4/15/2019

On being … over it


By Ingrid Sapona

After writing about not having a favourite restaurant, a friend forwarded a travel article featuring 10 Toronto restaurants. She’s retired but used to come to Toronto on business and she used to like being up on the Toronto restaurant scene.

When I had a look at the list, I wasn’t surprised I hadn’t heard of most of them. There was one I’ve been to and another one I’d at least heard of. The one I’ve been too has been around for years but I think it’s a dud. I wrote her back, confessing I’d never heard of most of them. I also told her about my surprise at the one on the list that I’d NEVER recommend. As I told her, if that restaurant made it on a “must try” list, I consider the list questionable.

Later that afternoon she forwarded me a NY Times opinion piece. It was titled: “The Best Restaurant if You’re Over 50”. It was by Frank Bruni, a former NY Times restaurant critic who’s now “over 50”. It was an interesting piece. One of his comments got me thinking. He said, “What you want from restaurants, it turns out, is a proxy for what you want from love and from life.” He went on to explain what he sought from restaurants at different times in his life. In his mid-30s he wanted things that made him feel special. In his mid-40s he wanted things that made him feel sophisticated. Now, in his mid-50s, he wants things like martinis – in other words, things that he’s certain about and is certain about what they do for him.

Bruni also talked about what he’s learned from restaurant owners with respect to what older diners want. Apparently, restaurateurs have found that older diners are more likely to be “regulars”. Bruni chalks this up to becoming more creatures of habit as we get older. I think he may be right about that.

Though I used pay attention to which restaurants were hot (even if my budget didn’t allow me to try that many of them) – I’m just not that interested in what’s new anymore. Now, I value a restaurant’s proximity, hygge, and friendliness over unusual flavours and exotic ingredients. Bruni’s piece got me thinking about other areas – besides dining out – where my “appetite” has changed. Sailing and live entertainment – theatre and concerts – are the two best examples.

Though I’ve always been a fair weather sailor on my own boat, for years I enjoyed racing on others’ boats. Part of the appeal was the chance to get out on bigger, better equipped boats. Part of it was also the rush of adrenaline knowing that we’d race no matter how heavy the winds or how high the swells.

But, at some point, I noticed that the job of yanking in a huge, wind-filled sail as fast as possible so that we might move a tenth of a knot faster started to feel more like work than fun. That’s when I decided I’d had enough racing. Now, my idea of a terrific afternoon is being on the lake with just enough breeze to move the boat merrily along and then returning to shore for an après sail barbecue.

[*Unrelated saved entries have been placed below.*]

Si 8.219 8.218 15.774
Si 2.987 2.983 15.891
Ge 5.531 10.919 15.876
O 1.023 0.86 16.332
Si 10.035 3.613 16.959
Si 4.162 4.605 17.045
Si 7.248 1.163 17.135
Si 1.768 6.57 17.08
Si 3.91 9.611 17.07
Si 9.361 9.752 17.068
Si 0.787 2.022 17.432
O 2.292 2.639 17.402
Ge 6.89 7.182 17.477
O 2.979 5.602 17.622
O 8.318 10.904 17.64
H 2.986 10.529 17.793
O 4.962 3.975 18.324
H 9.611 3.984 18.323
O 6.751 2.008 18.45
O 1.06 7.213 18.402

As for live entertainment, while my tastes haven’t changed that much, what I’m willing to do to partake has changed quite dramatically. I used to be willing to stand in line for hours to get tickets for concerts and shows. If a theatre had rush seats, I was always game to take a chance and wait in line in hopes of getting in. Or, if a concert had lawn seats or an area that was general admission, friends and I thought nothing of getting to the venue hours before show time to secure a good spot. Part of it was the thrill of getting a good deal on a show I wanted to see but couldn’t afford to pay a premium for. Part of it was also the social aspect of being part of the crowd of fans for that particular show.

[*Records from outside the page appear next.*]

Se -7.271 0.083 48.219
Se -0.875 0.083 48.219
Se -10.469 1.878 48.219
Se -4.073 1.878 48.219
Se -7.271 3.673 48.219
Se -0.875 3.673 48.219
Se -10.469 5.468 48.219
Se -4.073 5.468 48.219
Se -9.403 0.085 51.384
Se -3.007 0.085 51.384
Se -12.601 1.88 51.384
Se -6.205 1.88 51.384
Se -9.403 3.675 51.384
Se -3.007 3.675 51.384
Se -12.601 5.471 51.384
Se -6.205 5.471 51.384
Hf -11.518 0.079 52.985
Hf -5.121 0.079 52.985
Hf -8.319 1.874 52.985
Hf -1.923 1.874 52.985
Hf -11.518 3.669 52.985
Hf -5.121 3.669 52.985
Hf -8.319 5.464 52.985
Hf -1.923 5.464 52.985
Se -7.237 0.086 54.586
Se -0.841 0.086 54.586
Se -10.435 1.881 54.586
Se -4.039 1.881 54.586
Se -7.237 3.676 54.586
Se -0.841 3.676 54.586
Se -10.435 5.471 54.586
Se -4.039 5.471 54.586

The strained slab of P-3m1 HfSe2(0001) alone (32 Hf and 64 Se atoms), relaxed in r2SCAN+rVV10:
96
Lattice="0 7.1804 0 -12.7925 0 0 0 0 35.84" pbc="T T F"
Se -9.445 0.097 6.796
Se -3.049 0.097 6.796
Se -12.643 1.892 6.796
Se -6.247 1.892 6.796
Se -9.445 3.687 6.796
Se -3.049 3.687 6.796
Se -12.644 5.483 6.796
Se -6.247 5.482 6.796
Hf -11.563 0.098 8.402
Hf -5.167 0.097 8.403
Hf -8.366 1.893 8.402
Hf -1.969 1.892 8.403
Hf -11.564 3.688 8.402
Hf -5.167 3.687 8.403
Hf -8.365 5.482 8.402
Hf -1.969 5.483 8.403
Se -7.287 0.097 10.009
Se -0.89 0.097 10.009
Se -10.485 1.892 10.009
Se -4.088 1.892 10.009
Se -7.286 3.687 10.009
Se -0.89 3.687 10.009
Se -10.485 5.482 10.009
Se -4.088 5.482 10.009
Se -9.401 0.092 13.15
Se -3.005 0.092 13.15
Se -12.599 1.887 13.15
Se -6.203 1.887 13.15
Se -9.401 3.683 13.15
Se -3.005 3.683 13.15
Se -12.599 5.478 13.15
Se -6.203 5.478 13.15
Hf -11.515 0.094 14.753
Hf -5.119 0.094 14.753
Hf -8.317 1.889 14.753
Hf -1.921 1.889 14.753
Hf -11.515 3.684 14.753
Hf -5.119 3.684 14.753
Hf -8.317 5.479 14.753
Hf -1.921 5.479 14.753
Se -7.24 0.095 16.356
Se -0.844 0.095 16.356
Se -10.438 1.89 16.356
Se -4.042 1.89 16.356
Se -7.24 3.685 16.356
Se -0.844 3.685 16.356
Se -10.438 5.48 16.356
Se -4.042 5.48 16.356
Se -9.401 0.092 19.49
Se -3.005 0.092 19.49
Se -12.599 1.887 19.49
Se -6.203 1.887 19.49
Se -9.401 3.683 19.49
Se -3.005 3.683 19.49
Se -12.599 5.478 19.49
Se -6.203 5.478 19.49
Hf -11.515 0.094 21.093
Hf -5.119 0.094 21.093
Hf -8.317 1.889 21.093
Hf -1.921 1.889 21.093
Hf -11.515 3.684 21.093
Hf -5.119 3.684 21.093
Hf -8.317 5.479 21.093
Hf -1.921 5.479 21.093
Se -7.24 0.095 22.697
Se -0.844 0.095 22.697
Se -10.438 1.89 22.697
Se -4.042 1.89 22.697
Se -7.24 3.685 22.697
Se -0.844 3.685 22.697
Se -10.438 5.48 22.697
Se -4.042 5.48 22.697
Se -9.372 0.097 25.861
Se -2.976 0.097 25.861
Se -12.57 1.892 25.861
Se -6.174 1.892 25.861
Se -9.372 3.688 25.861
Se -2.976 3.688 25.861
Se -12.57 5.483 25.861
Se -6.174 5.483 25.861
Hf -11.486 0.091 27.462
Hf -5.09 0.091 27.462
Hf -8.288 1.886 27.462
Hf -1.892 1.886 27.462
Hf -11.486 3.681 27.462
Hf -5.09 3.681 27.462
Hf -8.288 5.476 27.462
Hf -1.892 5.476 27.462
Se -7.206 0.098 29.063
Se -0.81 0.098 29.063
Se -10.404 1.893 29.063
Se -4.008 1.893 29.063
Se -7.206 3.688 29.063
Se -0.81 3.688 29.063
Se -10.404 5.483 29.063
Se -4.008 5.483 29.063

The interface (36 Ag, 36 As, 36 Ca, 32 Hf and 64 Se atoms), relaxed in r2SCAN+rVV10:
204
Lattice="0 7.1804 0 -12.7925 0 0 0 0 61.44" pbc="T T F"
Ag -10.664 1.228 6.817
Ag -6.4 1.228 6.817
Ag -2.136 1.228 6.817
As -10.658 3.754 7.045
As -6.394 3.754 7.045
As -2.13 3.754 7.045
Ca -12.79 5.638 7.413
Ca -8.526 5.638 7.413
Ca -4.262 5.638 7.413
Ca -8.531 2.271 8.643
Ca -4.267 2.271 8.643
Ca -0.003 2.271 8.643
As -10.661 7.157 9.088
As -6.397 7.157 9.088
As -2.133 7.157 9.088
Ag -10.664 4.495 9.64
Ag -6.4 4.495 9.64
Ag -2.136 4.495 9.64
Ca -8.529 6.577 11.146
Ca -4.265 6.577 11.146
Ca -0.001 6.577 11.146
Ag -10.659 1.818 11.166
Ag -6.395 1.818 11.166
Ag -2.131 1.818 11.166
As -8.529 3.613 11.222
As -4.265 3.613 11.222
As -0.001 3.613 11.222
Ag -10.66 4.486 12.696
Ag -6.396 4.486 12.696
Ag -2.132 4.486 12.696
As -10.66 0 13.217
As -6.396 0 13.217
As -2.132 0 13.217
Ca -8.528 2.104 13.718
Ca -4.264 2.104 13.718
Ca 0 2.104 13.718
Ca -8.528 5.695 14.789
Ca -4.264 5.695 14.789
Ca 0 5.695 14.789
As -10.66 3.59 15.29
As -6.396 3.59 15.29
As -2.132 3.59 15.29
Ag -10.66 0.896 15.811
Ag -6.396 0.896 15.811
Ag -2.132 0.896 15.811
As -8.528 0 17.363
As -4.264 0 17.363
As 0 0 17.363
Ca -8.528 2.971 17.363
Ca -4.264 2.971 17.363
Ca 0 2.971 17.363
Ag -10.66 5.388 17.363
Ag -6.396 5.388 17.363
Ag -2.132 5.388 17.363
Ag -10.66 0.896 18.915
Ag -6.396 0.896 18.915
Ag -2.132 0.896 18.915
As -10.66 3.59 19.436
As -6.396 3.59 19.436
As -2.132 3.59 19.436
Ca -8.528 5.695 19.936
Ca -4.264 5.695 19.936
Ca 0 5.695 19.936
Ca -8.528 2.104 21.008
Ca -4.264 2.104 21.008
Ca 0 2.104 21.008
As -10.66 0 21.508
As -6.396 0 21.508
As -2.132 0 21.508
Ag -10.66 4.486 22.029
Ag -6.396 4.486 22.029
Ag -2.132 4.486 22.029
Ag -10.66 1.798 23.581
Ag -6.396 1.798 23.581
Ag -2.132 1.798 23.581
As -8.528 3.59 23.581
As -4.264 3.59 23.581
As 0 3.59 23.581
Ca -8.528 6.562 23.581
Ca -4.264 6.562 23.581
Ca 0 6.562 23.581
Ag -10.66 4.486 25.133
Ag -6.396 4.486 25.133
Ag -2.132 4.486 25.133
As -10.662 0.006 25.592
As -6.396 0.011 25.58
As -2.129 0.005 25.586
Ca -8.526 2.083 26.214
Ca -4.266 2.084 26.211
Ca -0.001 2.08 26.17
Ca -8.515 5.682 27.155
Ca -4.274 5.679 27.152
Ca -0.003 5.687 27.165
As -10.638 3.601 27.825
As -2.158 3.597 27.821
As -6.393 3.608 27.85
Ag -6.392 0.972 28.142
Ag -10.657 0.929 28.165
Ag -2.141 0.931 28.157
As -4.287 0.139 29.525
As -8.495 0.151 29.531
Ag -6.394 5.656 29.541
As -0.01 0.099 29.578
Ag -10.615 5.642 29.582
Ag -2.178 5.631 29.58
Ca -0.004 2.961 29.731
Ca -8.514 2.979 30.035
Ca -4.282 2.965 30.065
Se -6.408 3.06 32.329
Se -9.655 4.872 32.413
Se -3.13 4.87 32.406
Se -6.401 6.655 32.395
Se -9.664 1.28 32.471
Se -3.132 1.276 32.464
Se -12.783 3.075 32.577
Se -12.765 6.675 32.588
Hf -5.3 1.247 34.016
Hf -5.314 4.892 34.002
Hf -8.493 6.664 34.049
Hf -8.567 3.061 34.063
Hf -2.079 6.673 34.115
Hf -11.711 1.256 34.21
Hf -2.145 3.072 34.164
Hf -11.721 4.898 34.188
Se -7.422 1.289 35.615
Se -4.317 3.077 35.637
Se -7.427 4.854 35.611
Se -4.271 6.649 35.638
Se -1.074 4.861 35.749
Se -10.56 6.655 35.734
Se -1.071 1.288 35.756
Se -10.607 3.087 35.75
Se -9.564 1.276 38.754
Se -3.168 1.276 38.754
Se -12.762 3.072 38.754
Se -6.366 3.072 38.754
Se -9.564 4.867 38.754
Se -3.168 4.867 38.754
Se -12.762 6.662 38.754
Se -6.366 6.662 38.754
Hf -11.678 1.278 40.357
Hf -5.282 1.278 40.357
Hf -8.48 3.073 40.357
Hf -2.084 3.073 40.357
Hf -11.678 4.868 40.357
Hf -5.282 4.868 40.357
Hf -8.48 6.663 40.357
Hf -2.084 6.663 40.357
Se -7.403 1.279 41.96
Se -1.006 1.279 41.96
Se -10.601 3.074 41.96
Se -4.205 3.074 41.96
Se -7.403 4.869 41.96
Se -1.006 4.869 41.96
Se -10.601 6.664 41.96
Se -4.205 6.664 41.96
Se -9.564 1.276 45.094
Se -3.168 1.276 45.094
Se -12.762 3.072 45.094
Se -6.366 3.072 45.094
Se -9.564 4.867 45.094
Se -3.168 4.867 45.094
Se -12.762 6.662 45.094
Se -6.366 6.662 45.094
Hf -11.678 1.278 46.697
Hf -5.282 1.278 46.697
Hf -8.48 3.073 46.697
Hf -2.084 3.073 46.697
Hf -11.678 4.868 46.697
Hf -5.282 4.868 46.697
Hf -8.48 6.663 46.697
Hf -2.084 6.663 46.697
Se -7.403 1.279 48.301
Se -1.006 1.279 48.301
Se -10.601 3.074 48.301
Se -4.205 3.074 48.301
Se -7.403 4.869 48.301
Se -1.006 4.869 48.301
Se -10.601 6.664 48.301
Se -4.205 6.664 48.301
Se -9.534 1.282 51.465
Se -3.138 1.282 51.465
Se -12.733 3.076 51.465
Se -6.336 3.076 51.465
Se -9.534 4.872 51.465
Se -3.138 4.872 51.465
Se -12.733 6.667 51.465
Se -6.336 6.667 51.465
Hf -11.649 1.275 53.066
Hf -5.253 1.275 53.066
Hf -8.451 3.07 53.066
Hf -2.055 3.07 53.066
Hf -11.649 4.865 53.066
Hf -5.253 4.865 53.066
Hf -8.451 6.66 53.066
Hf -2.055 6.66 53.066
Se -7.369 1.282 54.667
Se -0.973 1.282 54.667
Se -10.567 3.077 54.667
Se -4.171 3.077 54.667
Se -7.369 4.872 54.667
Se -0.973 4.872 54.667
Se -10.567 6.667 54.667
Se -4.171 6.667 54.667

The interface (36 Ag, 36 As, 36 Ca, 32 Hf and 64 Se atoms), relaxed in r2SCAN+rVV10:
204
Lattice="0 7.1804 0 -12.7925 0 0 0 0 61.44" pbc="T T F"
Ca -8.53 1.94 6.527
Ca -4.266 1.94 6.527
Ca -0.002 1.94 6.527
As -10.662 0.12 6.917
As -6.398 0.12 6.917
As -2.134 0.12 6.917
Ag -10.664 4.766 7.656
Ag -6.4 4.766 7.656
Ag -2.136 4.766 7.656
As -8.53 3.612 8.946
As -4.266 3.612 8.946
As -0.002 3.612 8.946
Ag -10.661 1.835 9.023
Ag -6.397 1.835 9.023
Ag -2.133 1.835 9.023
Ca -8.53 6.623 8.95
Ca -4.266 6.623 8.95
Ca -0.002 6.623 8.95
Ag -10.661 4.492 10.566
Ag -6.396 4.492 10.566
Ag -2.132 4.492 10.566
As -10.662 0.01 11.086
As -6.398 0.01 11.086
As -2.133 0.01 11.086
Ca -8.528 2.104 11.554
Ca -4.264 2.104 11.554
Ca 0 2.104 11.554
Ca -8.528 5.695 12.625
Ca -4.264 5.695 12.625
Ca 0 5.695 12.625
As -10.66 3.59 13.126
As -6.396 3.59 13.126
As -2.132 3.59 13.126
Ag -10.66 0.896 13.647
Ag -6.396 0.896 13.647
Ag -2.132 0.896 13.647
As -8.528 0 15.199
As -4.264 0 15.199
As 0 0 15.199
Ca -8.528 2.971 15.199
Ca -4.264 2.971 15.199
Ca 0 2.971 15.199
Ag -10.66 5.388 15.199
Ag -6.396 5.388 15.199
Ag -2.132 5.388 15.199
Ag -10.66 0.896 16.75
Ag -6.396 0.896 16.75
Ag -2.132 0.896 16.75
As -10.66 3.59 17.271
As -6.396 3.59 17.271
As -2.132 3.59 17.271
Ca -8.528 5.695 17.772
Ca -4.264 5.695 17.772
Ca 0 5.695 17.772
Ca -8.528 2.104 18.844
Ca -4.264 2.104 18.844
Ca 0 2.104 18.844
As -10.66 0 19.344
As -6.396 0 19.344
As -2.132 0 19.344
Ag -10.66 4.486 19.865
Ag -6.396 4.486 19.865
Ag -2.132 4.486 19.865
Ag -10.66 1.798 21.417
Ag -6.396 1.798 21.417
Ag -2.132 1.798 21.417
As -8.528 3.59 21.417
As -4.264 3.59 21.417
As 0 3.59 21.417
Ca -8.528 6.562 21.417
Ca -4.264 6.562 21.417
Ca 0 6.562 21.417
Ag -10.66 4.486 22.969
Ag -6.396 4.486 22.969
Ag -2.132 4.486 22.969
As -10.66 0 23.49
As -6.396 0 23.49
As -2.132 0 23.49
Ca -8.528 2.104 23.99
Ca -4.264 2.104 23.99
Ca 0 2.104 23.99
Ca -8.517 5.688 25.086
Ca -4.275 5.688 25.088
Ca -0.002 5.681 25.062
As -10.654 3.59 25.528
As -2.14 3.591 25.532
As -6.396 3.592 25.551
Ag -10.641 0.871 26.042
Ag -2.156 0.871 26.044
Ag -6.394 0.861 26.065
As 0 0.025 27.622
Ca -0.002 3.005 27.626
Ag -10.64 5.429 27.606
Ag -2.159 5.423 27.625
Ca -8.519 3.009 27.666
Ca -4.277 3.01 27.68
Ag -6.394 5.412 27.727
As -8.53 7.136 27.74
As -4.266 7.133 27.744
Ag -10.644 1.143 28.971
Ag -6.397 1.077 28.996
Ag -2.152 1.137 28.97
As -6.412 3.593 29.644
As -10.691 3.681 29.584
As -2.093 3.671 29.599
Ca -12.789 5.572 30.072
Ca -8.531 5.4 30.446
Ca -4.276 5.365 30.492
Se -6.409 1.795 32.75
Se -9.632 7.169 32.73
Se -3.206 7.173 32.735
Se -0.011 1.781 32.764
Se -9.62 3.573 32.79
Se -3.221 3.575 32.796
Se -6.427 5.389 32.758
Se -0.044 5.352 32.866
Hf -11.751 0.008 34.425
Hf -5.364 0.021 34.404
Hf -8.502 1.791 34.377
Hf -2.129 1.795 34.388
Hf -11.71 3.542 34.429
Hf -5.344 3.559 34.408
Hf -8.561 5.363 34.423
Hf -2.194 5.364 34.455
Se -10.631 1.764 36.002
Se -4.263 1.777 35.997
Se -7.457 3.58 36
Se -1.07 3.571 36.003
Se -10.668 5.379 36.006
Se -4.311 5.39 36.005
Se -7.477 7.17 36
Se -1.087 7.174 36.004
Se -6.41 1.779 39.03
Se -0.013 1.779 39.03
Se -9.608 3.574 39.03
Se -3.212 3.574 39.03
Se -6.41 5.37 39.03
Se -0.013 5.37 39.03
Se -9.608 7.165 39.03
Se -3.212 7.165 39.03
Hf -8.524 1.781 40.633
Hf -2.128 1.781 40.633
Hf -11.722 3.576 40.633
Hf -5.326 3.576 40.633
Hf -8.524 5.371 40.633
Hf -2.128 5.371 40.633
Hf -11.722 7.166 40.633
Hf -5.326 7.166 40.633
Se -10.645 1.782 42.237
Se -4.248 1.782 42.237
Se -7.446 3.577 42.237
Se -1.05 3.577 42.237
Se -10.645 5.372 42.237
Se -4.248 5.372 42.237
Se -7.446 7.167 42.237
Se -1.05 7.167 42.237
Se -6.41 1.779 45.37
Se -0.013 1.779 45.37
Se -9.608 3.574 45.37
Se -3.212 3.574 45.37
Se -6.41 5.37 45.37
Se -0.013 5.37 45.37
Se -9.608 7.165 45.37
Se -3.212 7.165 45.37
Hf -8.524 1.781 46.974
Hf -2.128 1.781 46.974
Hf -11.722 3.576 46.974
Hf -5.326 3.576 46.974
Hf -8.524 5.371 46.974
Hf -2.128 5.371 46.974
Hf -11.722 7.166 46.974
Hf -5.326 7.166 46.974
Se -10.645 1.782 48.577
Se -4.248 1.782 48.577
Se -7.446 3.577 48.577
Se -1.05 3.577 48.577
Se -10.645 5.372 48.577
Se -4.248 5.372 48.577
Se -7.446 7.167 48.577
Se -1.05 7.167 48.577
Se -12.776 1.784 51.742
Se -6.38 1.784 51.742
Se -9.578 3.579 51.742
Se -3.182 3.579 51.742
Se -12.776 5.374 51.742
Se -6.38 5.374 51.742
Se -9.578 7.17 51.742
Se -3.182 7.17 51.742
Hf -8.495 1.778 53.343
Hf -2.099 1.778 53.343
Hf -11.693 3.573 53.343
Hf -5.297 3.573 53.343
Hf -8.495 5.368 53.343
Hf -2.099 5.368 53.343
Hf -11.693 7.163 53.343
Hf -5.297 7.163 53.343
Se -10.611 1.785 54.944
Se -4.214 1.785 54.944
Se -7.412 3.58 54.944
Se -1.016 3.58 54.944
Se -10.611 5.375 54.944
Se -4.214 5.375 54.944
Se -7.412 7.17 54.944
Se -1.016 7.17 54.944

Last time I waited hours for a show was in 2011. It was a concert by Aretha Franklin at the Toronto Jazz Festival. I went with a dear friend and his wife. They’re really into music and I’m sure they’d have paid top dollar to hear Aretha, but that wasn’t an option because it was a free concert. To ensure a good spot, my friend got there early in the afternoon and his wife and I joined him in line after work. We ended up waiting more than three hours and then had to stand for the whole concert.

Don’t get me wrong… I’m glad I saw the Queen of Soul before she passed away. But, waiting in line that day I promised myself I’d not do that again. I just don’t have the patience for it any more. Hell, I won’t even put up with overly complicated ticket ordering processes. (For example, for some film festivals you have to first buy a voucher and then you later exchange the voucher for a ticket once the screenings are announced. Can you say pain in the a--?) For me, that kind of thing pretty much takes the joy out of even wanting to see a show.

I think the best way to sum up how I feel is that I’m over it. The thrill of the hard to get – or the hard to get into – no longer tugs at me. Instead, I relish hassle-free pursuits and pleasures. What about you? Have your “appetites” changed over the years?